Activity: From the line with "SnSi5C6 | P3m1" through the line with "ordered In0.75Ga0.25N |", repeat the entries verbatim, both end lines included, and add nothing.
:: Task inputs
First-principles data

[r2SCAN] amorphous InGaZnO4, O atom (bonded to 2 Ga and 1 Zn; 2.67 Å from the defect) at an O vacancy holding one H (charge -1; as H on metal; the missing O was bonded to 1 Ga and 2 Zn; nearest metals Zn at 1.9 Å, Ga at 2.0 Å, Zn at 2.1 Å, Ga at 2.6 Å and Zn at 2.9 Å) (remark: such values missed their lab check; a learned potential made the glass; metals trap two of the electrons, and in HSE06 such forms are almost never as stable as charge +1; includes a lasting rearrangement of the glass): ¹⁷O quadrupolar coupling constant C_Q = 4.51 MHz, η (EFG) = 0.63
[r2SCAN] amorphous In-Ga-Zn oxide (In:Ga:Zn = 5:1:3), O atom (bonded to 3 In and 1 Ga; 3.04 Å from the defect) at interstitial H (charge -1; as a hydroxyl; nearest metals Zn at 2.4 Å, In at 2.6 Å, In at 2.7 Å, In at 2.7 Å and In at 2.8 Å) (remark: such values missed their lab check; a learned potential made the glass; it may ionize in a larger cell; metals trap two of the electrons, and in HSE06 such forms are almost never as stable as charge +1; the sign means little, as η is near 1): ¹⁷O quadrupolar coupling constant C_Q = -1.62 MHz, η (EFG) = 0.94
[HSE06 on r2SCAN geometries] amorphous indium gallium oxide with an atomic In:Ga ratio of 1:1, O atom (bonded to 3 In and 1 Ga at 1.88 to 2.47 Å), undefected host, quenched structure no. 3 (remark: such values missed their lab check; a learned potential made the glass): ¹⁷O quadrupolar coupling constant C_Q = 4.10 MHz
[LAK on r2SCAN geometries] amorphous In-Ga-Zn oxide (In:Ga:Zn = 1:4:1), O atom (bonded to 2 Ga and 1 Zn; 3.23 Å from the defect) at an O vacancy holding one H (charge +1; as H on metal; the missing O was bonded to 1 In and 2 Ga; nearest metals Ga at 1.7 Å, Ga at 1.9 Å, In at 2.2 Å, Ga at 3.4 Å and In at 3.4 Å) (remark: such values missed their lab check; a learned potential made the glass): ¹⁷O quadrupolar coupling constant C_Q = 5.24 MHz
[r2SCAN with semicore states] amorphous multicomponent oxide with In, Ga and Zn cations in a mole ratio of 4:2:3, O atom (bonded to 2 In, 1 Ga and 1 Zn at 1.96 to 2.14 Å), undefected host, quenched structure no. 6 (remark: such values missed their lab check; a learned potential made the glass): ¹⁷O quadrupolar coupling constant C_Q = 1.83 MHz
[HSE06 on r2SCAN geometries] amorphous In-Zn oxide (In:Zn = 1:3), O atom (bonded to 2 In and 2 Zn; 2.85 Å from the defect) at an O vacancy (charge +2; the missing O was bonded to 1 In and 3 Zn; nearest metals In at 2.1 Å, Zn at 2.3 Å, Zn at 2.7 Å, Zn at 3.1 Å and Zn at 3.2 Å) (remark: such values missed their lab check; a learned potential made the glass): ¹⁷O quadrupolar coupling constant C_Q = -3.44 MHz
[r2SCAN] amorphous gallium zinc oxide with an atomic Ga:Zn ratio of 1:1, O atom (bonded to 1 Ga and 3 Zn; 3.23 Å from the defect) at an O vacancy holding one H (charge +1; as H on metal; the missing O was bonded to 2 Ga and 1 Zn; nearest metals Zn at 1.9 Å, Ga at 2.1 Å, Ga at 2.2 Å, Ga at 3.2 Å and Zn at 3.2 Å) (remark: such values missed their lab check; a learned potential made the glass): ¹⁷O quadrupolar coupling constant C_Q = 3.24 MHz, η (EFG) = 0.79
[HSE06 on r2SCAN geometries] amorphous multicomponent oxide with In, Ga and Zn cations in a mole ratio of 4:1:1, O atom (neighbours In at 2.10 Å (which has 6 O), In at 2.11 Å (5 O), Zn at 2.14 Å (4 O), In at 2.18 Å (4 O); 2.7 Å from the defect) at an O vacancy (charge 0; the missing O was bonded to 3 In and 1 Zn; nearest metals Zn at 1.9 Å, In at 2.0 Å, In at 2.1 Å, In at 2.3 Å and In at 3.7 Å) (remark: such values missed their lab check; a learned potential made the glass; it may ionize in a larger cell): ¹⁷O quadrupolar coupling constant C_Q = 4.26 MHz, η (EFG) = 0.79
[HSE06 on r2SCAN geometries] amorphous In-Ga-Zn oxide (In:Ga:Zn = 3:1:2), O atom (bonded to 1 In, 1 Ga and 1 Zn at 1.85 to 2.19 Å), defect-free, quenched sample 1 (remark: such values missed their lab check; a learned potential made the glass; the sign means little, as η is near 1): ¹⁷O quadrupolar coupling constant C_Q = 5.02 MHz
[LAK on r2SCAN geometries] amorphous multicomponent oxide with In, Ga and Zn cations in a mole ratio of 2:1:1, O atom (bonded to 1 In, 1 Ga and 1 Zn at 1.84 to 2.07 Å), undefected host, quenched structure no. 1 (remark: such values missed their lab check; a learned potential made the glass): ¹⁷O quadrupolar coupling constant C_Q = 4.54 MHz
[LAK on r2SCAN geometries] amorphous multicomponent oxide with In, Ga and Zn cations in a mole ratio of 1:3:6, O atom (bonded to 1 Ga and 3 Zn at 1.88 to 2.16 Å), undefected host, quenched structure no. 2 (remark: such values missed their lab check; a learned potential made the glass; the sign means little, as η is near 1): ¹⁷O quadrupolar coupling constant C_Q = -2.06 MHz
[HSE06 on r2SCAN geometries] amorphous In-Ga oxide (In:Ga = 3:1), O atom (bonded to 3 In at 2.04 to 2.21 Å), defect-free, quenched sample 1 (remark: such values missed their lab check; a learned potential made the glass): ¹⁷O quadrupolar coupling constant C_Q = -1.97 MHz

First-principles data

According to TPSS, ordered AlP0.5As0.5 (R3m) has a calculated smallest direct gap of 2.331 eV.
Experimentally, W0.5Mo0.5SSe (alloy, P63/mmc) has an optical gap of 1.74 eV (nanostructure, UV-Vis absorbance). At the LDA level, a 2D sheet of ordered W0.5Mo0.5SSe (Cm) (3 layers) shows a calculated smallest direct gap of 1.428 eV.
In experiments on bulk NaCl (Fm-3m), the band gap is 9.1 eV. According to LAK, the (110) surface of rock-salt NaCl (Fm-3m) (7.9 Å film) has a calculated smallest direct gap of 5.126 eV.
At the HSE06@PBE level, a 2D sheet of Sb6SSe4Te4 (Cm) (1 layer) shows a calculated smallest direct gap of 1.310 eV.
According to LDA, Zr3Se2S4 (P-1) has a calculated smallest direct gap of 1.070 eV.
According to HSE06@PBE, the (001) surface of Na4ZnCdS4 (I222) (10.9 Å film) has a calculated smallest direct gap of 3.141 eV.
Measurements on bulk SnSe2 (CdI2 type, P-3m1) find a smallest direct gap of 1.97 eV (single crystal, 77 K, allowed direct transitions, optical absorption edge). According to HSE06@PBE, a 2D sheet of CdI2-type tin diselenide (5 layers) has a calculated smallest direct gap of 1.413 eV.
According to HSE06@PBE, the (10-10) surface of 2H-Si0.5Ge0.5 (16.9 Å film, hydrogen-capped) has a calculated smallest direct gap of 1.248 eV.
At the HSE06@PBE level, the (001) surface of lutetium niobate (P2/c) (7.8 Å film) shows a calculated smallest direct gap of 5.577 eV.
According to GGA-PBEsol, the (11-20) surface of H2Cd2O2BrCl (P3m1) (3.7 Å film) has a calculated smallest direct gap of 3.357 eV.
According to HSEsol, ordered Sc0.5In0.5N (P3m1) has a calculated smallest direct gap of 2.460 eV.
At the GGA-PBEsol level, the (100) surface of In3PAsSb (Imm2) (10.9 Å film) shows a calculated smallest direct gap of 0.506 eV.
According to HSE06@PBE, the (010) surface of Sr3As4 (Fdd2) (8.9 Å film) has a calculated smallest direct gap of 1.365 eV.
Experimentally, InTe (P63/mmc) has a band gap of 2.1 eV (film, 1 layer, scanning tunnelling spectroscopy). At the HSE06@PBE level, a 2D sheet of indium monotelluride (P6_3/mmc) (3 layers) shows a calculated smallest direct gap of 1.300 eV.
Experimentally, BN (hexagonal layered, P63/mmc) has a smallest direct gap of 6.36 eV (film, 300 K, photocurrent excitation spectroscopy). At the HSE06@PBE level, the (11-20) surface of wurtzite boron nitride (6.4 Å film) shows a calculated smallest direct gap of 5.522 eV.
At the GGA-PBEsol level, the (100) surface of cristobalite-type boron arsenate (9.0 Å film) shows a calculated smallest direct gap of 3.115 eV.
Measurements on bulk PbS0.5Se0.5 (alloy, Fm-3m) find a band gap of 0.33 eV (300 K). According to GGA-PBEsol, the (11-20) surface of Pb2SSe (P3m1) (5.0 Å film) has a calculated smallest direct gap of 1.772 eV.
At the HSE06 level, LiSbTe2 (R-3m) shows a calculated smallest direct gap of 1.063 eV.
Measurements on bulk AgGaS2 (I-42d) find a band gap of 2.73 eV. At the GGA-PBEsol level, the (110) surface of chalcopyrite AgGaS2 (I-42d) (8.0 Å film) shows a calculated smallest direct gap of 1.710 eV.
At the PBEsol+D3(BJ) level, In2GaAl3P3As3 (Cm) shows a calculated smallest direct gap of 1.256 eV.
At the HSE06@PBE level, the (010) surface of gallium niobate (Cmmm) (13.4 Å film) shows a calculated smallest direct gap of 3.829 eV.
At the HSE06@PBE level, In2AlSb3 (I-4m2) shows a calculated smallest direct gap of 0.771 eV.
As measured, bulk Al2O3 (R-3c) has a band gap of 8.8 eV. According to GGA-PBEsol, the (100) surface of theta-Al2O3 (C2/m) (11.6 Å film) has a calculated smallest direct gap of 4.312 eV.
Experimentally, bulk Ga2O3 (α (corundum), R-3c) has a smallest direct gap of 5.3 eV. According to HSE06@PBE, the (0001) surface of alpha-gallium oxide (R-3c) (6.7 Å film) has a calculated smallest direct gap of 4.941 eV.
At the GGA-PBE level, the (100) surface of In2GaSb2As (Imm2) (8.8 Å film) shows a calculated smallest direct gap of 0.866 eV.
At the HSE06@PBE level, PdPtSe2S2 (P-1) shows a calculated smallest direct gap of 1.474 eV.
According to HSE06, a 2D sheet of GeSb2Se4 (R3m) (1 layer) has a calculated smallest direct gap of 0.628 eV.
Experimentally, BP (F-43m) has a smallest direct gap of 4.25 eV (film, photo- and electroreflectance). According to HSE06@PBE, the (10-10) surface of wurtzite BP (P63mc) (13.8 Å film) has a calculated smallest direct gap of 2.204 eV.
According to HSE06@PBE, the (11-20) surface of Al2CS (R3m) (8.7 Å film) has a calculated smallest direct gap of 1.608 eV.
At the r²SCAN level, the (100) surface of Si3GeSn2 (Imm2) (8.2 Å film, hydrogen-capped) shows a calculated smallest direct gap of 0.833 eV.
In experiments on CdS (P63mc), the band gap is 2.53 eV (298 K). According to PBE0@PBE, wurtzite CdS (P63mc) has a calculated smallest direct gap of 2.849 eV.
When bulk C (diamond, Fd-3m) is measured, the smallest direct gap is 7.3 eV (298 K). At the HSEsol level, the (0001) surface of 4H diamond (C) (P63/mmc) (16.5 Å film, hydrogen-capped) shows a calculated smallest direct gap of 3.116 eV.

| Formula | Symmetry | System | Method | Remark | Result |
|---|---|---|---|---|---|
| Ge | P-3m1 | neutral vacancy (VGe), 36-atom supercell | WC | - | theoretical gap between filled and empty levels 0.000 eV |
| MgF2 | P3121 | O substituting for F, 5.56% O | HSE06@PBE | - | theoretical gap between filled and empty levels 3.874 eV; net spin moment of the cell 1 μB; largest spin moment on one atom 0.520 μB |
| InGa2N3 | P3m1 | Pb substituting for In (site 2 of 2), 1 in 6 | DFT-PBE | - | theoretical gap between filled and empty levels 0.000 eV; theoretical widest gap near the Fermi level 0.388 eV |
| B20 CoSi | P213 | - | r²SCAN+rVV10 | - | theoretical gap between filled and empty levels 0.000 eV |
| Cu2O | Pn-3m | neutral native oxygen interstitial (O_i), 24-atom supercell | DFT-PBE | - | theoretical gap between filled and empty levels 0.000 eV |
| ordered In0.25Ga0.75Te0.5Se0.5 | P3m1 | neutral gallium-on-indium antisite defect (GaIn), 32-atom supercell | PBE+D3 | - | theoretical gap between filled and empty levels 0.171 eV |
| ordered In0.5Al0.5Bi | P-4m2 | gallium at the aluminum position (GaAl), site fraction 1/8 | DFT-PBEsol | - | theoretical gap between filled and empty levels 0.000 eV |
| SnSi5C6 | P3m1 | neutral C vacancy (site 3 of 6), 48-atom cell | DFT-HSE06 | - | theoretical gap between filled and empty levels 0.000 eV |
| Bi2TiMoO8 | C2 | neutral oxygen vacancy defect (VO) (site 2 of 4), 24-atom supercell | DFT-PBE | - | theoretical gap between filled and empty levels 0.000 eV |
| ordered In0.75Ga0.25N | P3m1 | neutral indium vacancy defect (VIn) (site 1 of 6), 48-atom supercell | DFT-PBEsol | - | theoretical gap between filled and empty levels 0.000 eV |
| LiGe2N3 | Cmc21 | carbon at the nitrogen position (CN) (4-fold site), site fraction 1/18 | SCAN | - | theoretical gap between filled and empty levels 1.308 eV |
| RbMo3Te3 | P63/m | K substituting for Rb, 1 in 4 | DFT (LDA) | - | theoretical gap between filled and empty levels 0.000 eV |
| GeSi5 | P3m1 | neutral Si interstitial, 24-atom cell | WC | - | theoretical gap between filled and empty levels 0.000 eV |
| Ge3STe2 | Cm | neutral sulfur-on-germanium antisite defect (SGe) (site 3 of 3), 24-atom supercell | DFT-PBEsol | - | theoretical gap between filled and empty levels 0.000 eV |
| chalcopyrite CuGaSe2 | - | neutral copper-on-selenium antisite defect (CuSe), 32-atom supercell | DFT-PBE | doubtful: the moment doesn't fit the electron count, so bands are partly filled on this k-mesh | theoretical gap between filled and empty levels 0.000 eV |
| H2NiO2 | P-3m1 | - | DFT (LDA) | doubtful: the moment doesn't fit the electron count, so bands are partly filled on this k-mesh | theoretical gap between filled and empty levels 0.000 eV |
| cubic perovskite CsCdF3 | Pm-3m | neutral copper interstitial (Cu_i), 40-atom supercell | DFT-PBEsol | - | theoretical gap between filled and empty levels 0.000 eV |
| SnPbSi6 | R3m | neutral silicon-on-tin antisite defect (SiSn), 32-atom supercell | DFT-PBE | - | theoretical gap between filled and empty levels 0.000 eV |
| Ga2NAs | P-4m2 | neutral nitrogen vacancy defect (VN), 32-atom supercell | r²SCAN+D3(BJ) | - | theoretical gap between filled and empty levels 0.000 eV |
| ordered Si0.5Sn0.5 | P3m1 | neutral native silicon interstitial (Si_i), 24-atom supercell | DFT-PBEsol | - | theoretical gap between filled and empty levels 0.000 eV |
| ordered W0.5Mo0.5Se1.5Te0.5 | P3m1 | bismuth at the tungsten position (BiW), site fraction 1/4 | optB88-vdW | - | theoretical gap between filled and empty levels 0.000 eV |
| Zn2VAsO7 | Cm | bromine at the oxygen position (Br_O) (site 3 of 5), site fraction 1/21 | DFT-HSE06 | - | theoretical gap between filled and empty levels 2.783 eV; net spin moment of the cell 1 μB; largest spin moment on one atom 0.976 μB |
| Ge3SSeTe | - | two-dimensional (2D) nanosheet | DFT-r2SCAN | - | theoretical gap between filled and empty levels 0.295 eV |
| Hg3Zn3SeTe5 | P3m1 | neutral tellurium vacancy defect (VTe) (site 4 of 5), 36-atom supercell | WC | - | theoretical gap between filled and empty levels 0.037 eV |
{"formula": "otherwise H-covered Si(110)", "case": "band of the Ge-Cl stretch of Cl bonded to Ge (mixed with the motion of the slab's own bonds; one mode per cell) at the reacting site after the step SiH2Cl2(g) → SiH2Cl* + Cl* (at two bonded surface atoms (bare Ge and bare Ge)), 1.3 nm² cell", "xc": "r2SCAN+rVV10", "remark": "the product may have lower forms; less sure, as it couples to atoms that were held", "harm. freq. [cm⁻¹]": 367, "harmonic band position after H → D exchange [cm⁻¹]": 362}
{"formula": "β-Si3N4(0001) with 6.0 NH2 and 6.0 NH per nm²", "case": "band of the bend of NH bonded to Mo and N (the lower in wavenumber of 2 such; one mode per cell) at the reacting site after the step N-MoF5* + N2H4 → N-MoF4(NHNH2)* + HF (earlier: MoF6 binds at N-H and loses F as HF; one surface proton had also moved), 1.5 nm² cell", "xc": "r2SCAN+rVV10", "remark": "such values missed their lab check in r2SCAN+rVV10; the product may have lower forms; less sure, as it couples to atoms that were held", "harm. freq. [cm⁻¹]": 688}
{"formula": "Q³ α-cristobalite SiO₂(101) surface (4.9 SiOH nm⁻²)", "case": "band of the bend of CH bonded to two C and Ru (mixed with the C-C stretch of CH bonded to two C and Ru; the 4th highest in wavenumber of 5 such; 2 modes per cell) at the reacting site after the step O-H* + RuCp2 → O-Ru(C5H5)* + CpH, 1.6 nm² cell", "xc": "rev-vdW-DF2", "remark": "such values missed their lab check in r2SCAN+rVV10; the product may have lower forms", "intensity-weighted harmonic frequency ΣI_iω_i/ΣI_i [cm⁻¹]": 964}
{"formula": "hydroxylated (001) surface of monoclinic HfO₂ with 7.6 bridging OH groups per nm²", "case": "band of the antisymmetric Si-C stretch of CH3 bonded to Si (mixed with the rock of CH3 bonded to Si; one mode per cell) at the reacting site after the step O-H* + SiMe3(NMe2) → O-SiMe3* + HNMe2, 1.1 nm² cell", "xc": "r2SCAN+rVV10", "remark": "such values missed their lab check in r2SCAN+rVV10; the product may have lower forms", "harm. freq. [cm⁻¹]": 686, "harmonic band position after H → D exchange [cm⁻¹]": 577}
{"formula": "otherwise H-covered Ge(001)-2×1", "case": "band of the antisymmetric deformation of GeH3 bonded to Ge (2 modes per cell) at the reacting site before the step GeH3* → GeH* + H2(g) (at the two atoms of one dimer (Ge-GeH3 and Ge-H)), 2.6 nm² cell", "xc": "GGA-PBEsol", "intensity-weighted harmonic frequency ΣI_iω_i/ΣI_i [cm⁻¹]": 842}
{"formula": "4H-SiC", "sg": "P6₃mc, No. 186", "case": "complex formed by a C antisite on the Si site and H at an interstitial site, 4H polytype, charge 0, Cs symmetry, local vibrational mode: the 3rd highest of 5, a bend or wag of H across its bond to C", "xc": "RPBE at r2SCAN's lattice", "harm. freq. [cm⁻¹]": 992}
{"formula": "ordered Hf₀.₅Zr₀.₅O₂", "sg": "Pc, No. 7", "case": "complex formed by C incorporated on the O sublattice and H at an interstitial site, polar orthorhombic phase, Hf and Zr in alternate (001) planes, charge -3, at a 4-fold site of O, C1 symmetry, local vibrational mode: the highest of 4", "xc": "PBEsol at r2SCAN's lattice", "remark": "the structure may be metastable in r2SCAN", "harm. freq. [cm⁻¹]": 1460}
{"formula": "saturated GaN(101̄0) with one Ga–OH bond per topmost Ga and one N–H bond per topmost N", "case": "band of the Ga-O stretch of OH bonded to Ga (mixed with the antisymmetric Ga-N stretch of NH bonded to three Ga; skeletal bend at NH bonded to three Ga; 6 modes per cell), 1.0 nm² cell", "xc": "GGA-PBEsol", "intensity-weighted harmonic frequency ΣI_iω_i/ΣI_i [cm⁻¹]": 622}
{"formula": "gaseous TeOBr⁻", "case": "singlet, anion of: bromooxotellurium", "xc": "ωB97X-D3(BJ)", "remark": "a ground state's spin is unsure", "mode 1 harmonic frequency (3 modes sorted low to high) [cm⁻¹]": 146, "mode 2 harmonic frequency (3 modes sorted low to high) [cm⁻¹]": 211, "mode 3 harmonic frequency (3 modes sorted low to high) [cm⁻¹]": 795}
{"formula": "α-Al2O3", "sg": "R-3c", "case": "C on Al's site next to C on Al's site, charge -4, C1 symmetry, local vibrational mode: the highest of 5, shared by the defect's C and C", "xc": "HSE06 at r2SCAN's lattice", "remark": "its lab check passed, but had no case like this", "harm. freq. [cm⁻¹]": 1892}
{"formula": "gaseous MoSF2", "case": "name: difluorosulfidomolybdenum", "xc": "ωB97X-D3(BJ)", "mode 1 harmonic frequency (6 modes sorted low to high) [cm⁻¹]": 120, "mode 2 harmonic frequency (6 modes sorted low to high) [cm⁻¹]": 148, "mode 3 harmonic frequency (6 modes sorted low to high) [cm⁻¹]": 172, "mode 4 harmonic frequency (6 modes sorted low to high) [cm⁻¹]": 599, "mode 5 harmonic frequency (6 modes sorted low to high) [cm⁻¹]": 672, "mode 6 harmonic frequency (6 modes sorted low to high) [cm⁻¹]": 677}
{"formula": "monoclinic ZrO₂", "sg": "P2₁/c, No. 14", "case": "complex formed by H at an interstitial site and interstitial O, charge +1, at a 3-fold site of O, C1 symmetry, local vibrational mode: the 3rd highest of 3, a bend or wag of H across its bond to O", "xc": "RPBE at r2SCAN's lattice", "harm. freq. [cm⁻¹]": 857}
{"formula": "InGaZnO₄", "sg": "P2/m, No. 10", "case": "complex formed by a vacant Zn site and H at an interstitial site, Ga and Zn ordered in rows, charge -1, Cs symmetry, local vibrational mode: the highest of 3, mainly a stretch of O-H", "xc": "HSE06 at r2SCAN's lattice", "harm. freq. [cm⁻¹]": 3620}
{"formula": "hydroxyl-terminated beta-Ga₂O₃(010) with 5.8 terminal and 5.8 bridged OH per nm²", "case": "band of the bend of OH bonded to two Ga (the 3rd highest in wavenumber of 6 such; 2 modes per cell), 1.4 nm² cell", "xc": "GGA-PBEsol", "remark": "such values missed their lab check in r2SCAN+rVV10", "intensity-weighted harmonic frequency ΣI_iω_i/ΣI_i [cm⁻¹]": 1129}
::::
Response below:
| SnSi5C6 | P3m1 | neutral C vacancy (site 3 of 6), 48-atom cell | DFT-HSE06 | - | theoretical gap between filled and empty levels 0.000 eV |
| Bi2TiMoO8 | C2 | neutral oxygen vacancy defect (VO) (site 2 of 4), 24-atom supercell | DFT-PBE | - | theoretical gap between filled and empty levels 0.000 eV |
| ordered In0.75Ga0.25N | P3m1 | neutral indium vacancy defect (VIn) (site 1 of 6), 48-atom supercell | DFT-PBEsol | - | theoretical gap between filled and empty levels 0.000 eV |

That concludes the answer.